11-25-2017 01:04 AM
@crossrulz wrote:
1. Your number of chunks should be in a shift register, not a front panel item that you use a local variable to update. You can also reset this value inside of the case structure where you create a new file. This would eliminate the feedback node and Quotient & Remainder node since you can just watch for the value to be 400.
2. You should be able to directly wire up your 2D array to the Write Binary File. If the format isn't quite right, use Reshape Array to make it a 1D Array. This would eliminate the FOR loop.
3. Your jumps are likely to the creation of the new file. Not much you can do there if that is a requirement.

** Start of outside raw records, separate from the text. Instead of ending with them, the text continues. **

{"compound": "zinc-blende GeSi", "space_group": "F-43m, cubic", "system": "In-on-Si substitution, ordered model, q = -1, n_def = 1×10²⁰ cm⁻³, without phonon-carrier scattering", "method": "r2SCAN + T-matrix and Boltzmann transport", "remark": "this method missed its lab check on dopants that give free carriers; the real, disordered material conducts heat much less well", "lattice thermal conductivity at 300 K with a boundary scattering length of 20 nm [W/m·K]": 8.00, "lattice thermal conductivity at 300 K with a boundary scattering length of 100 nm [W/m·K]": 16.3, "lattice thermal conductivity at 300 K with a boundary scattering length of 1000 nm [W/m·K]": 27.9}
{"compound": "ZnInGaO4", "space_group": "R3m", "system": "Sn on Zn's site, ordered model, charge +2, no free-carrier scattering, averaged over directions", "method": "r2SCAN + T-matrix and Boltzmann transport", "remark": "this method missed its lab check on dopants that give free carriers; the defect's scattering is probably a little low; the real, disordered material conducts heat much less well", "lattice thermal conductivity at 300 K for a defect concentration of 1 × 10¹⁷ cm⁻³ [W/m·K]": 24.8, "phonon thermal conductivity at 300 K and a defect density of 1 × 10¹⁸ cm⁻³ [W/m·K]": 24.7, "phonon contribution to the thermal conductivity at 300 K with 1 × 10¹⁹ defects per cm³ [W/m·K]": 24.3, "κ_ph (T = 300 K, N_def = 1 × 10²⁰ cm⁻³) [W/m·K]": 21.6, "lattice thermal conductivity at 300 K for a defect concentration of 1 × 10²¹ cm⁻³ [W/m·K]": 13.8}
{"compound": "α-Ga2O3", "space_group": "R-3c, rhombohedral", "system": "Ta-on-Ga substitution, charge state +2, free-carrier scattering neglected, directionally averaged", "method": "r2SCAN + T-matrix and Boltzmann transport", "remark": "this method missed its lab check on dopants that give free carriers; the defect's scattering is probably a little low", "lattice thermal conductivity at 300 K for a defect concentration of 1 × 10¹⁷ cm⁻³ [W/m·K]": 16.3, "phonon thermal conductivity at 300 K and a defect density of 1 × 10¹⁸ cm⁻³ [W/m·K]": 16.3, "phonon contribution to the thermal conductivity at 300 K with 1 × 10¹⁹ defects per cm³ [W/m·K]": 15.8, "κ_ph (T = 300 K, N_def = 1 × 10²⁰ cm⁻³) [W/m·K]": 13.1, "lattice thermal conductivity at 300 K for a defect concentration of 1 × 10²¹ cm⁻³ [W/m·K]": 7.49}
{"compound": "w-AlN", "system": "As-on-Al substitution, defects of charge +2 at 1×10²⁰ cm⁻³, no scattering by free electrons or holes, mean over crystal directions", "method": "PBEsol (partly with r2SCAN force constants) + T-matrix and Boltzmann transport", "remark": "the same calculation in r2SCAN missed its lab check on dopants that give free carriers", "lattice thermal conductivity κ_L at 300 K in the mass-only approximation for defect scattering [W/m·K]": 168}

Calculated properties

H$_{2}$* dissociation to 2 H* on CO/Rh(111) at a coverage of 9.9 CO/nm², surface cell area 1.01 nm² by rev-vdW-DF2 → H-H distance in the transition state (breaking bond) 1.14 Å, magnitude of the transition state's imaginary frequency (rigid slab) 741 cm-1, net Bader charge on the adsorbate in the transition state 0.04 e, zero-point correction to the forward barrier -0.08 eV
the reaction H2* + O* → OH* + H* on Ru(0001) by rev-vdW-DF2 → H-H distance in the transition state (breaking bond) 1.00 Å, H-O distance in the transition state (forming bond) 1.37 Å, magnitude of the transition state's imaginary frequency (rigid slab) 1190 cm-1, net Bader charge on the adsorbate in the transition state -0.78 e, zero-point correction to the forward barrier -0.04 eV
Langmuir–Hinshelwood step H$_{2}$* + Cl* → HCl* + H* on Si-terminated tetragonal MoSi$_{2}$(112) by rev-vdW-DF2 → H-H distance in the transition state (breaking bond) 1.01 Å, H-Cl distance in the transition state (forming bond) 1.59 Å, magnitude of the transition state's imaginary frequency (rigid slab) 601 cm-1, net Bader charge on the adsorbate in the transition state -0.62 e, zero-point correction to the forward barrier 0.00 eV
Calculated properties

Cu2ZnGaTe4 (space group I-42m), Co substituting for Cu, 1 in 8 by DFT-PBEsol → ΔE_sub 0.62 eV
Computed values

- Si₂Ge≡Ge• centre near the SiO2/relaxed Si0.75Ge0.25(001) interface, 0.9 Å deep in Si0.75Ge0.25, measured from interface 1: HSE06 (remark: one site in one model; shallow levels aren't counted) lowest-energy charge state with the Fermi level at the Si0.75Ge0.25 valence band edge 0.00 e, most stable defect charge when the Fermi energy is at the bottom of the Si0.75Ge0.25 conduction band -1 e
- interstitial hydrogen near the interface of a pseudomorphic Si0.75Ge0.25 layer on Si(001), in Si0.75Ge0.25, 1.3 Å from interface 1, bonds to 2 Si in charge state +1, to 1 Si in charge state -1: HSE06 (remark: one site in one model; shallow levels aren't counted; its depth differs with its charge) lowest-energy charge state with the Fermi level at the Si0.75Ge0.25 valence band edge 1 e, most stable defect charge when the Fermi energy is at the bottom of the Si0.75Ge0.25 conduction band -1 e
- Si dangling bond (Si₂Ge back-bonds) near the interface of HfO2/SiO2 with Si0.75Ge0.25(001) strained to the Si lattice, depth 0.5 Å in Si0.75Ge0.25 from interface 1, upper Si0.75Ge0.25(001)/SiO2 interface: HSE06 (remark: one site in one model; shallow levels aren't counted) lowest-energy charge state with the Fermi level at the Si0.75Ge0.25 valence band edge 0.00 e, most stable defect charge when the Fermi energy is at the bottom of the Si0.75Ge0.25 conduction band -1 e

| crystal | space group | method | formation energy from the elements [eV per atom] |
|---|---|---|---|
| CuCdPdO4 | #74 | r²SCAN | -0.81 |
| Li2UTi2Se6 | C2/m | r²SCAN | -1.43 |
| RbPbCuS2 | P2/c | r²SCAN+rVV10 | -0.73 |
| CsTmZnSe3 | Cmcm | r²SCAN+rVV10 | -1.66 |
Computed values

Crystal & Theory & Shortest bond from adsorbate Al to surface Ir [Å] & Shortest bond from adsorbate Al to surface Al [Å] & Shortest bond from adsorbate N to surface Al [Å] & Al-N bond length within the adsorbate [Å] & C-N bond length within the adsorbate [Å] & Al-Cl bond length within the adsorbate [Å] \\
\hline
Al(N(CH3)2)Cl adsorbate on the IrAl(110) slab with a terminating layer of Al and Ir & rev-vdW-DF2 & 2.54 & 2.69 & 2.03 & 1.93 & 1.48 & 2.13 \\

Fe5SnAl4 [P4/mmm], at the lattice parameters of Fe5GaAl4 / PBEsol / DOS within ~0.2 eV of E_F 0.964 states/eV per atom / spin polarization near E_F -58.15 % / maximum atom-resolved spin moment 0.731 Bohr magnetons / atomic orbital magnetic moment (most magnetic element) 0.030 Bohr magnetons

Simulation summary

DFT (LDA) gives Cd$_2$SeTe (No. 31) a calculated band gap of 0.17 eV.
DFT-HSE06 predicts that HfCu$_2$S$_2$Se (No. 12) has a calculated band gap of 1.67 eV.
DFT-PBEsol predicts that YB2C2 (I4/mcm) has a calculated band gap of 0.00 eV. Experimentally, YB2C2 (phase not stated) has a band gap of 0 eV (a metal, no gap).
HISS+SOC predicts that the (010) surface of Ba2HgO2Br2 (C2/m) (10.6 Å film) has a calculated band gap of 4.75 eV.
DFT-HSE06 predicts that RbBS$_2$ (No. 167) has a calculated band gap of 3.88 eV.
DFT-HSE06 predicts that Cu$_2$Sr$_2$SSeF$_2$ (No. 99) has a calculated band gap of 2.60 eV.
DFT-PBEsol predicts that a slab cut parallel to the (110) plane of RuMnNbTi (t ≈ 9 Å, outermost Mn atoms replaced with Co) has a calculated band gap of 0.00 eV.
DFT-PBEsol gives the (010) NbGaO$_4$ surface (No. 13) (11.1 Å thin film) a calculated band gap of 2.68 eV.
DFT (LDA) gives the (10$\bar{1}$0) Sn$_2$Ag$_2$Mg$_2$Sr surface (No. 166) (6.8 Å thin film) a calculated band gap of 0.00 eV.
EV93 predicts that In$_2$F$_3$ (No. 12) has a calculated band gap of 1.24 eV.
DFT (LDA) gives the (001) wolframite-type TaGaO$_4$ surface (7.4 Å thin film) a calculated band gap of 2.74 eV. In the lab, bulk TaGaO4 (P2/c) shows a band gap of 4.61 eV (powder, diffuse reflectance).
DFT-HSE06 gives a slab cut parallel to the (110) plane of Y$_2$MgCa (film thickness ~8 Å, plane indexed on the ordered lattice) a calculated band gap of 0.00 eV.
DFT-HSE06 predicts that the (010) surface of AlCu (P21/m) (10.0 Å film) has a calculated band gap of 0.00 eV. Experiment gives bulk AlCu (body-centered orthorhombic) a band gap of 0 eV (metallic, no gap).
DFT-HSE06 predicts that the (10$\bar{1}$0) Al$_6$Au$_3$Sr$_2$ surface (No. 189) (13.7 Å thin film) has a calculated band gap of 0.00 eV.
DFT-r2SCAN predicts that the (101) Mo$_4$BSi surface (No. 124) (5.5 Å thin film) has a calculated band gap of 0.00 eV.
HISS predicts that the (0001) Cu$_2$NiMg$_4$ surface (No. 166) (7.0 Å thin film) has a calculated band gap of 0.00 eV.
DFT-HSE06 gives Sn$_5$CdTe$_2$S$_4$ (No. 12) a calculated band gap of 0.48 eV.
HSE12s gives the (11$\bar{2}$0) TcCs$_2$F$_6$ surface (No. 164) (12.4 Å thin film) a calculated band gap of 0.00 eV.
DFT-PBEsol predicts that MnCoFe6Ni16 (Cmmm) has a calculated band gap of 0.00 eV.
MS-PBEl gives a two-dimensional (2D) nanosheet of La$_2$SeF$_2$Cl$_2$ (No. 166) (layer number N = 1) a calculated band gap of 3.07 eV.
DFT-HSE06 gives the (100) PtLaGe$_3$ surface (No. 107) (6.7 Å thin film) a calculated band gap of 0.00 eV.
DFT-HSE06 predicts that a slab cut parallel to the (100) plane of Cu$_5$Pd$_7$ (approximately 7 Å in thickness, {10-10}-oriented in the parent hexagonal frame, lithium in place of the outermost copper) has a calculated band gap of 0.00 eV.
DFT-PBEsol predicts that Zr$_4$C$_3$P (No. 166) has a calculated band gap of 0.00 eV.
DFT-PBEsol gives the (100) Cd$_3$Mg$_2$STe$_4$ surface (No. 44) (9.0 Å thin film) a calculated band gap of 1.95 eV.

Thank you have changed that number of chunks part and as of 2D array thing, I have seen that writing 1D array multiple times is faster than the 2D array. The file is getting updated 3 times (for 1200 chunks) but those jumps are as many as 30. And also those jumps are coming in between writing a file. I have tried not updating the file name and used the same file for writing 1200 chunks and the jumps are still there as the file size in increasing. I doubt that those jumps are arising as the file writing is taking place for a long time.

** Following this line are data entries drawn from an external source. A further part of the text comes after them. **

DFT results

When beta-bismuth tetratitanate(110) surface (Bi-terminated, with O beneath, from the bulk band edges) is calculated with HSE, the ionization potential is 6.85 eV.
When thallium pyrovanadate(10-11) surface (P-3m1) (terminated by 2 O, with Tl beneath, from the bulk band edges) is calculated with HSE, the ionization potential is 5.99 eV.
When skutterudite Co2Ge3S3(10-11) surface (R-3) (GeS2-terminated, with Ge beneath, from the bulk band edges) is calculated with r²SCAN, the ionization potential is 4.74 eV.
When the (011) surface of Na2ZrGe2O7 (P-1) (ending in O over Zr, from the bulk band edges) is calculated with HSE, the ionization potential is 6.90 eV.
When the (100) surface of BaCaSn2O6 (Pmn21) (ending in O over O and 2 Sn, from the bulk band edges) is calculated with HSE, the ionization potential is 6.93 eV.
When Pb3SnTe4(111) surface (P4/mmm) (SnTe-terminated, with PbTe beneath, from the bulk band edges) is calculated with HSE, the ionization potential is 4.37 eV.
When Ag2Cu(NO3)4(001) surface (P-1) (terminated by O (out of NO), with half a layer of O, N (out of NO), O, N (out of NO) and O beneath, from the bulk band edges) is calculated with r²SCAN, the ionization potential is 7.56 eV.
When the (11-1) surface of Rb3BAs2 (C2/c) (ending in Rb over As, from the bulk band edges) is calculated with r²SCAN+rVV10, the ionization potential is 3.02 eV.
We ran r²SCAN+rVV10 on CdGaSbS(01-18) surface (R3m) (terminated by half a layer of CdS, with GaSb beneath, from the bulk band edges) and found that its ionization potential is 4.86 eV.
When Sr2GaSbO6(001) surface (I4/m) (GaSbO4-terminated, with Sr2O2 beneath, from the bulk band edges) is calculated with r²SCAN, the ionization potential is 6.33 eV.
We ran HSE on the (100) surface of TiVF6 (Fm-3m) (ending in F over TiVF4, from the bulk band edges) and found that its ionization potential is 5.82 eV.
When marcasite-type iron diphosphide(010) surface (Pnnm) (P-terminated, with Fe beneath, from the bulk band edges) is calculated with HSE, the ionization potential is 6.37 eV.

## amorphous SiO2 with 4.1 OH per nm², reaction O-H* + Mo(NtBu)2(NMe2)2 → O-Mo(NtBu)2(NMe2)* + HNMe2 (Mo(NtBu)2(NMe2)2 = bis(tert-butylimido)bis(dimethylamido)molybdenum) at a full inhibitor layer of (dimethylamino)trimethylsilane (bound by SiMe3(NMe2) + H* → SiC3H9* + C2H7N; 2.8 per nm²), 1.45 nm² cell, gas at 10 Pa
transition-state theory on optB88-vdW//r²SCAN+rVV10 results
remark: not checked against measurements; one patch of a glass that a learned potential made; the slab has a lower form; with estimated vibrations
Arrhenius activation energy of the reaction from the adsorbed state (250 °C): 2.14 eV
log10 of the rate constant of the reaction from the adsorbed state in s⁻¹ (250 °C): -12.8
log10 of the reverse rate constant in s⁻¹ (250 °C): 11.5
log10 of the reaction probability per collision (250 °C): -23.9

Calculated properties

compound; symmetry; case; functional; remark; result
ZrTiTaGe2 (zirconium titanium tantalum germanide); Cmmm; -; MS2; -; density of states within about 0.4 eV of the Fermi level 0.504 states/eV per atom
CrMnRh6 intermetallic; P-6m2; neutral boron interstitial, 24-atom cell; DFT-PBEsol; doubtful; "density of states within about 0.4 eV of the Fermi level 1.116 states/eV per atom; spin polarisation near the Fermi level 17.19 %; net spin moment of the cell 6.479 μB; largest spin moment on one atom 2.713 μB"
VNbO4 (vanadium niobium oxide); I-4m2; tin atom occupying a niobium lattice site, 20% Sn; optB88-vdW; -; "density of states within about 0.4 eV of the Fermi level 0.474 states/eV per atom; spin polarisation near the Fermi level 91.47 %; net spin moment of the cell 8.99 μB; largest spin moment on one atom 1.732 μB"
Ti2W5 intermetallic; R-3m; tantalum atom occupying a tungsten lattice site (next to 6 Ti and 8 W), 20% Ta; MS-B86bl; -; density of states within about 0.4 eV of the Fermi level 0.975 states/eV per atom
LaScAu4In2; R-3m; -; r²SCAN+SOC; -; density of states within about 0.4 eV of the Fermi level 0.423 states/eV per atom
Y3PSbAs; C2/m; -; DFT (LDA); -; density of states within about 0.4 eV of the Fermi level 0.159 states/eV per atom
TaNi14Ga intermetallic; P4/mmm; neutral nickel vacancy defect (site 2 of 5), 32-atom cell; r²SCAN+rVV10; -; "density of states within about 0.4 eV of the Fermi level 0.895 states/eV per atom; spin polarisation near the Fermi level -63.56 %; net spin moment of the cell 12.97 μB; largest spin moment on one atom 0.976 μB"
6R-TaS2; R3m; Na substituting for Ta (site 2 of 2), 1 in 8; TM; -; density of states within about 0.4 eV of the Fermi level 0.482 states/eV per atom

Simulation summary

Cd3GeI8 (R-3m) by rVV10 => bulk modulus B_0 20 GPa
WTaRh₆ (P6̄m2, #187) by MACE-MPA-0 (machine-learned potential) => bulk modulus B_0 309 GPa
YMoN3 (Pmc21) by GGA-PBEsol => bulk modulus B_0 152 GPa
SrMg₂Zr₃N₆ (C2/m, #12) by PET-OMAD-S (machine-learned potential) => bulk modulus B_0 164 GPa
V₄TiC₄ (I4/m, #87) by PET-OMAD-S (machine-learned potential) => bulk modulus B_0 241 GPa
BaSr₃Hg₄In₄ (Pm, #6) by GGA-PBEsol => bulk modulus B_0 41 GPa
TlNO3 (R3m) by r²SCAN (remark: doubtful: it relaxed to a cell whose proportions differ from the given one's by over 8%) => bulk modulus B_0 20 GPa [observed: TlNO3 (Pnma): bulk modulus = 23.5 GPa]
In2Ga4AlAsSb6 (Cm) by GGA-PBEsol => bulk modulus B_0 51 GPa
TaTiGe₂ (P2/m, #10) by GGA-PBEsol => bulk modulus B_0 151 GPa
La₃InS (Pm3̄m, #221) by LDA => bulk modulus B_0 60 GPa
ScTiRe₄ (F4̄3m, #216) by GGA-PBEsol => bulk modulus B_0 256 GPa
KMg₄Bi₃ (R3̄m, #166) by GGA-PBEsol => bulk modulus B_0 26 GPa
Ti₂PtNiAl₂ (P6̄m2, #187) by GGA-PBEsol => bulk modulus B_0 160 GPa
Ti3RhCo2 (P4/mmm) by PET-OMat-S (machine-learned potential) => bulk modulus B_0 158 GPa
Ba2CN2BrCl (Cm) by GGA-PBEsol => bulk modulus B_0 38 GPa
Cu₂ZrP₂ (P3̄m1, #164) by PET-OMAD-S (machine-learned potential) => bulk modulus B_0 130 GPa
HfTiZrPd (P4mm, #99) by GGA-PBEsol => bulk modulus B_0 130 GPa
HgCuSe₂ (P3m1, #156) by PET-OMAD-S (machine-learned potential) => bulk modulus B_0 60 GPa
Cu₂HgSnS₂Se₂ (Fmm2, #42) by MACE-MPA-0 (machine-learned potential) => bulk modulus B_0 54 GPa
Sc₃AlN (P6₃/mmc, #194) by HSE => bulk modulus B_0 88 GPa
Ba2CdSeO6 (Fm-3m) by GGA-PBEsol => bulk modulus B_0 128 GPa
TaSe₄ (P4/mcc, #124) by GGA-PBEsol => bulk modulus B_0 57 GPa
ScZrRuFe (F4̄3m, #216) by GGA-PBEsol => bulk modulus B_0 167 GPa
Ca₃Li₂Zn₂P₄ (P3̄m1, #164) by GGA-PBEsol => bulk modulus B_0 62 GPa
Li₄TiSnO₆ (C2/m, #12) by SevenNet-0 (machine-learned potential) => bulk modulus B_0 109 GPa
CoCu₅ (Cmmm, #65) by EAM (force field) => bulk modulus B_0 132 GPa
LuHfSbO₆ (P312, #149) by SevenNet-0+D3(BJ) (machine-learned potential) => bulk modulus B_0 150 GPa
Bi₂Se₃ (P2₁/m, #11) by GGA-PBEsol => bulk modulus B_0 26 GPa [observed: Bi2Se3 (rhombohedral tetradymite, R-3m): bulk modulus = 53 GPa (300 K, high-pressure powder XRD)]
Sr3CaMg6Ga2 (R3m) by GGA-PBEsol => bulk modulus B_0 31 GPa
BeZn₄Te₅ (I4̄m2, #119) by GGA-PBEsol => bulk modulus B_0 52 GPa
LaAgZn2 (R3m) by GGA-PBEsol => bulk modulus B_0 68 GPa
V₄GaPb (P4/mmm, #123) by SevenNet-l3i5 (machine-learned potential) => bulk modulus B_0 162 GPa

I am still curious how the jumps are there when I am writing the same amount of data into file every iteration. Please someone enlighten me if this is something to do with resource management of CPU. And if yes is there was way to optimize it to minimize the jumps, Like maybe assigning priority order when the resources are demanded for file write.
11-25-2017 04:35 AM
Rex_saint wrote:I am still curious how the jumps are there when I am writing the same amount of data into file every iteration. Please someone enlighten me if this is something to do with resource management of CPU. And if yes is there was way to optimize it to minimize the jumps, Like maybe assigning priority order when the resources are demanded for file write.
Both Windows as the hard disk will cache that data. Windows will probably buffer the data until a complete block\sector\whatever can be written. You could try adding a file flush after the writes. This might even the storage load, but will be less efficient over all.
11-25-2017 08:54 AM
Try to write in multiples of the disk sector size, this gives a dramatic improvement.
my my post on that thread.
mcduff
11-28-2017 11:44 PM
@mcduff wrote:
Try to write in multiples of the disk sector size, this gives a dramatic improvement.
It does effect dramatically. Thanks a lot.
11-29-2017 02:59 AM
@Rex_saint wrote:
@mcduff wrote:
Try to write in multiples of the disk sector size, this gives a dramatic improvement.
It does effect dramatically. Thanks a lot.